Reputation: 133
According to RFC1951:
3.2.7. Compression with dynamic Huffman codes (BTYPE=10)
The Huffman codes for the two alphabets appear in the block
immediately after the header bits and before the actual
compressed data, first the literal/length code and then the
distance code. Each code is defined by a sequence of code
lengths, as discussed in Paragraph 3.2.2, above. For even
greater compactness, the code length sequences themselves are
compressed using a Huffman code.
I am really sorry but mostly what i understood is not from RFC1951 but from answers here. The statement above does not give a clear picture to a beginner or any visual context of what the data looks like.
I read that they are two trees from zlib's doc algorithm.txt:
Literals or match lengths are compressed with one Huffman tree, and
match distances are compressed with another tree. The trees are stored
in a compact form at the start of each block.
As we all can see that the later points out clearly than the RFC1951, Which brings the question.
What comes after (HCLEN+4)*3 bits?
I know that you add 4 to the decimal value of the 4 bits HCLEN then extract the exact total of that number from bit stream where each extract is 3 bit number (0 to 7) and Thanks M. Adler for clearing out how bits are read from right to left.

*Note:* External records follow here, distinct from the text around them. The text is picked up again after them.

Ni 1.749 9.722 6.219
Ni 4.64 9.692 6.218
Ni 7.463 9.701 6.178
Al 0.297 11.732 6.242
Al 3.212 11.724 6.216
Al 6.053 11.752 6.243
Ni 7.466 13.763 6.178
Al 0.371 17.783 7.949
Si 3.048 17.802 7.921
Ni 4.437 15.849 8.018
Ni 7.62 15.776 8.035
Al 6.062 17.775 8.01
Al 3.153 1.589 8.094
Ni 4.549 3.6 8.139
Al 3.163 5.643 8.143
Al 6.089 5.628 8.109
Ni 1.792 7.692 8.131
Ni 7.444 7.684 8.123
Ni 4.488 19.747 8.057
Ni 7.495 19.797 8.14
Al 6.037 1.507 8.16
Al 0.297 1.578 8.233
Al 0.284 5.691 8.229
Ni 4.611 7.66 8.155
Al 0.289 9.707 8.199
Al 3.196 9.69 8.192
Al 6.076 9.71 8.171
Al 0.38 13.749 8.155
Al 3.22 13.737 8.192
Al 5.955 13.87 8.236
Ni 1.769 19.807 8.204
Ni 1.726 3.631 8.297
Ni 7.549 3.606 8.269
Ni 1.801 11.736 8.26
Ni 4.638 11.72 8.266
Ni 1.819 15.748 8.277
Ni 7.395 11.797 8.352
Ni 4.429 17.775 9.699
Ni 6.056 15.896 9.809
Ni 7.551 17.848 9.807
Ni 7.492 13.834 9.937
Ni 1.746 17.814 9.922
Ni 1.848 1.586 10.047
Ni 4.552 1.583 9.993
Ni 1.78 5.656 10.027
Ni 4.671 5.7 9.963
Ni 4.682 9.652 10.022
Ni 7.388 1.642 10.145
Al 5.971 3.6 10.07
Ni 7.396 5.596 10.144
Ni 0.325 7.637 10.056
Ni 7.455 9.612 10.094
Ni 1.719 9.715 10.051
Ni 1.805 13.665 10.102
Ni 5.91 19.701 10.149
Al 6.09 7.668 10.219
Al 0.179 -0.362 10.325
Al 3.259 11.622 10.345
Al 0.307 11.767 10.321
Al 0.276 15.866 10.294
Al 3.143 7.68 10.412
Al 3.321 15.789 10.376
Al 3.305 -0.47 10.521
Al 3.25 3.672 10.492
Al 0.4 3.588 10.602
Al 6.046 11.741 10.565
O 4.574 12.346 11.628
Al 5.978 17.537 11.608
O 7.639 11.314 11.697
O 3.154 14.531 11.671
O 0.191 15.344 11.998
Al 5.552 0.908 12.056
Al 0.942 8.039 12.202
Al 1.365 18.348 12.153
O 0.334 -0.438 12.301
O 3.642 4.135 12.264
O 0.649 4.184 12.307
Al 5.271 5.395 12.283
O 7.078 5.593 12.298
O 2.77 7.96 12.288
O 2.918 19.207 12.521
O 7.142 1.438 12.586
Si 3.95 13.501 12.66
O 4.606 17.171 12.664
O 7.219 17.383 12.837
O 0.472 9.435 13.094
O 4.5 1.726 13.169
Si 8.357 5.187 13.177
O 4.99 6.85 13.157
Si 8.155 10.737 13.176
Si 8.191 16.19 13.204
Si 8.291 0.648 13.36
Si 4.026 18.425 13.428
Si 4.026 3.178 13.522
Si 3.83 7.836 13.538
O 5.131 14.274 13.478
O 0.634 6.608 13.688
O 2.968 12.705 13.711
O 0.978 17.236 13.659
O 5.232 19.505 13.735
O 0.409 11.968 13.824
O 0.801 1.685 13.922
O 5.299 4.196 13.95
O 4.424 9.275 13.986
O 6.814 10.408 13.992
O 7.556 15.2 14.326
O 7.646 -0.159 14.629
O 7.803 4.593 14.598
O 2.934 3.08 14.702
Si 1.765 12.178 14.691
O 2.99 7.194 14.765
Si 6.089 14.602 14.76
O 3.283 17.924 14.781
Si 5.712 9.665 14.886
Si 6.157 -0.583 15.089
Si 1.804 17.384 15.117
Si 1.732 2.095 15.173
Si 6.327 4.409 15.228
Si 1.46 6.942 15.156
O 2.035 10.769 15.464
O 6.259 13.206 15.549
O 6.295 8.326 15.596
O 1.712 15.911 15.683
O 2.22 0.696 15.815
O 0.942 8.31 15.844
O 1.519 13.3 15.828
O 5.445 15.702 15.766
O 6.144 18.265 15.857
O 5.471 0.566 15.979
O 5.855 5.716 16.03
O 5.285 10.735 16.006
O 6.227 3.094 16.127
O 1.411 5.653 16.107
O 1.141 18.486 16.073
O 0.977 2.978 16.303
Si 1.544 9.665 16.558
Si 6.063 7.177 16.706
Si 5.732 12.142 16.65
Si 1.573 14.653 16.687
Si 5.76 16.964 16.736
Si 1.705 -0.436 16.847
Si 5.678 1.823 16.961
Si 1.239 4.368 17.087
O 2.83 9.261 17.442
O 4.398 12.664 17.384
O 0.36 10.259 17.489
O 0.203 14.779 17.535
O 4.256 2.202 17.632
O 7.393 7.075 17.63
O 4.763 7.499 17.597
O 2.879 14.744 17.627
O 4.411 17.218 17.602
O 2.978 -0.818 17.745
O 0.461 0.121 17.686
O 6.927 11.939 17.697
O 7.058 16.724 17.67
O -0.115 4.642 17.939
O 2.577 4.219 18.02
O 6.759 1.436 18.072
Si 3.864 8.546 18.446
Si 3.842 13.739 18.441
Si 8.052 11.137 18.515
Si 8.145 15.891 18.523
Si 3.872 18.389 18.594
Si 3.602 3.172 18.745
Si 7.954 5.988 18.684
Si 8.041 0.759 18.76
O 0.806 16.749 19.088
O 4.817 9.604 19.2
O 0.371 12.281 19.234
O 5.107 14.421 19.16
O 5.207 19.069 19.155
O 0.653 6.563 19.431
O 0.186 1.958 19.541
O 4.847 3.885 19.506
O 3.05 7.688 19.557
O 7.331 10.211 19.629
O 2.925 13.1 19.579
O 6.743 5.647 19.694
O 7.591 -0.4 19.781
O 2.768 2.323 19.833
O 7.418 15.313 19.831
O 2.962 17.905 19.831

=====================================
bitstream data
_____________________________________
|17|57|????????
Where does the first tree end?
My goal is to identify why 2 inputs sharing a prefix aren't sharing a few bytes somewhere in the compressed stream. I know its because of the Block header but since dynamic blocks construct trees based on input data then something has to be identical in theory because it's encoding not hashing, so the headers themselves should have something similar like this:
raw block data at (19, 3)
Dynamic Huffman tree: length codes: 13, distances codes: 29, code_lengths_length: 16
lengths: [4, 0, 6, 4, 5, 4, 3, 3, 5, 6, 5, 2, 0, 0, 0, 0, 3, 5, 5]
raw block data at (19, 3)
Dynamic Huffman tree: length codes: 9, distances codes: 29, code_lengths_length: 16
lengths: [4, 0, 6, 5, 3, 3, 3, 3, 5, 6, 5, 3, 0, 0, 0, 0, 3, 5, 5]
raw block data at (20, 3)
Dynamic Huffman tree: length codes: 9, distances codes: 30, code_lengths_length: 16
lengths: [3, 0, 5, 0, 6, 3, 4, 5, 6, 6, 6, 2, 0, 0, 0, 0, 2, 5, 5]

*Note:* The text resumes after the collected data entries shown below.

Relaxed structures from a DFT study of B on Zr's site in ZrO2 (P42/nmc)

They can include metastable forms and reference structures, such as a clean host or a free molecule. Learned potentials proposed many of the starting structures, and made any amorphous part.

A periodic cell (BO96Zr47, charge +3), relaxed in r2SCAN:
144
Lattice="0 -7.2017 10.4544 7.2017 -10.8025 0 7.2017 10.8025 0" pbc="T T T"
O 8.152 -6.278 0.212
O 4.499 -2.769 0.241
O 11.744 0.908 0.247
O 4.525 4.586 0.205
O 8.146 8.073 0.245
O 4.549 -6.352 0.269
O 8.06 -2.674 0.314
O 11.742 -2.658 0.252
O 0.985 0.88 0.342
O 8.064 0.895 0.285
O 8.049 4.449 0.298
O 4.384 0.893 0.521
Zr 4.552 2.828 1.204
Zr 8.076 -8.082 1.264
Zr 4.561 -4.556 1.324
Zr 8.107 -4.51 1.258
Zr 11.718 -4.443 1.28
Zr 0.998 -0.971 1.293
Zr 4.439 -1.015 1.298
Zr 8.075 -0.89 1.35
Zr 11.802 -0.86 1.331
Zr 11.734 2.666 1.332
Zr 8.057 6.281 1.304
Zr 8.088 2.667 1.352
O 6.33 -8.126 2.348
O 9.96 -8.055 2.301
O 9.905 -4.41 2.333
O 9.947 -0.874 2.308
O 2.699 -4.522 2.367
O 6.363 -4.532 2.359
O 2.693 -1.201 2.387
O 13.663 -0.762 2.4
O 6.157 -0.677 2.447
O 6.217 2.473 2.386
O 9.932 2.675 2.367
O 6.268 6.223 2.363
O 8.125 -6.294 2.837
O 0.835 -2.841 2.831
O 4.576 -2.805 2.839
O 4.514 -6.299 2.904
O 11.761 -2.615 2.86
O 8.054 -2.528 2.919
O 8.176 0.885 2.918
O 11.787 0.889 2.878
O 8.06 4.391 2.909
O 4.503 4.493 2.853
O 8.38 -9.576 3.057
B 9.627 -8.936 3.443
O 3.672 0.961 3.417
Zr 2.698 -2.9 3.786
Zr 2.697 -6.38 3.93
Zr 6.338 -6.254 3.922
Zr 9.899 -6.182 3.898
Zr 13.512 -2.661 3.919
Zr 9.909 -2.632 3.904
Zr 10.035 0.914 3.893
Zr 6.48 -9.874 3.966
Zr 6.293 -2.659 3.958
Zr 6.468 0.904 3.988
Zr 6.273 4.538 3.96
O 3.512 0.17 4.589
O 9.643 -8.143 4.657
O 9.893 -4.422 4.945
O 6.286 -11.736 5.008
O 6.335 -8.049 4.954
O 2.642 -4.611 4.958
O 6.229 -4.439 4.979
O 13.549 -4.433 4.981
O 9.893 -0.844 4.976
O 6.118 2.682 4.983
O 9.874 2.672 5.004
O 6.237 -0.903 5.074
O 1.157 -2.555 5.41
O 4.279 -2.644 5.445
O 4.549 -9.873 5.479
O 4.508 -6.307 5.543
O 11.625 -6.262 5.481
O 8.109 -6.232 5.481
O 8.108 -2.668 5.515
O 11.67 -2.669 5.484
O 7.983 0.925 5.507
O 8.008 4.483 5.535
O 7.903 -9.943 5.598
O 4.336 0.807 5.598
Zr 8.099 -8.097 6.45
Zr 4.516 -4.503 6.537
Zr 0.946 -4.448 6.504
Zr 11.72 -4.435 6.543
Zr 11.712 -0.859 6.516
Zr 7.995 -11.676 6.62
Zr 4.551 -8.101 6.573
Zr 11.781 -7.992 6.59
Zr 8.13 -4.468 6.563
Zr 8.163 -0.884 6.554
Zr 8.181 2.73 6.596
Zr 4.65 -1.032 6.696
O 9.921 -11.711 7.385
O 9.912 -8.139 7.45
O 6.245 -11.724 7.648
O 2.752 -8.065 7.609
O 6.343 -8.085 7.601
O 9.939 -4.553 7.581
O 6.321 -4.461 7.581
O 13.523 -4.534 7.565
O 2.719 -4.427 7.556
O 9.94 -0.885 7.596
O 6.351 2.725 7.611
O 6.419 -0.947 7.685
O 8.075 -13.499 8.058
O 4.528 -9.877 8.098
O 11.732 -6.379 8.101
O 0.964 -6.28 8.147
O 8.124 -6.291 8.114
O 11.71 -2.759 8.107
O 4.554 -2.666 8.098
O 8.173 -2.74 8.134
O 4.584 0.868 8.081
O 8.152 0.925 8.103
O 8.114 -9.963 8.162
O 4.534 -6.251 8.204
Zr 9.95 -9.862 9.095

deflate-blocktype 2 dyna huff beginning at (16, 0)
raw block data at (16, 3)
Dynamic Huffman tree: length codes: 18, distances codes: 30, code_lengths_length: 16
lengths: [4, 0, 6, 6, 4, 4, 3, 3, 5, 5, 5, 2, 0, 0, 0, 0, 3, 5, 5]
raw block data at (17, 3)
Dynamic Huffman tree: length codes: 18, distances codes: 30, code_lengths_length: 16
lengths: [4, 0, 6, 5, 4, 4, 3, 3, 5, 6, 5, 2, 0, 0, 0, 0, 3, 5, 5]
raw block data at (17, 3)
Dynamic Huffman tree: length codes: 18, distances codes: 30, code_lengths_length: 16
lengths: [4, 0, 5, 5, 4, 3, 3, 3, 4, 5, 5, 3, 0, 0, 0, 0, 3, 5, 5]
4C 9D D5 CE 35 3D 19 40 CF 49
6C 9C D7 B2 F3 4A 15 84 EF A9
4C 9C D7 B2 F3 BA 0D 85 EF 33
94 9D D7 B2 EB 4A 11 86 EF A9
94 9D D7 92 EB BA 11 45 DF 5D
Upvotes: 0
Views: 71
Reputation: 112502
What comes after (HCLEN+4)*3 bits?
What RFC 1951 says comes after it:
HLIT + 257 code lengths for the literal/length alphabet,
encoded using the code length Huffman code
Where does the first tree end?
It's not a tree, and I think you mean the second Huffman code description. The first Huffman code description was the (HCLEN+4)*3
bits.
The second code description ends when HLIT + 257
lengths from the Huffman codes using the first code description have been read.
RFC 1951 goes on to say:
HDIST + 1 code lengths for the distance alphabet,
encoded using the code length Huffman code
So the third code description ends when HDIST + 1
lengths from the Huffman codes using the first code description have been read.
There may be fewer Huffman codes than lengths, since some of the codes represent repeated zero lengths or repeats of the last length.
Also, as noted in RFC 1951:
The code length repeat codes can cross from HLIT + 257 to the
HDIST + 1 code lengths. In other words, all code lengths form
a single sequence of HLIT + HDIST + 258 values.
So it is really a sequence of Huffman codes from the first code description, plus associated extra bits as defined for repeat codes, that describe HLIT + HDIST + 258
lengths. Once you have that many lengths, the header has ended and the first length/literal code of the data follows.
Upvotes: 0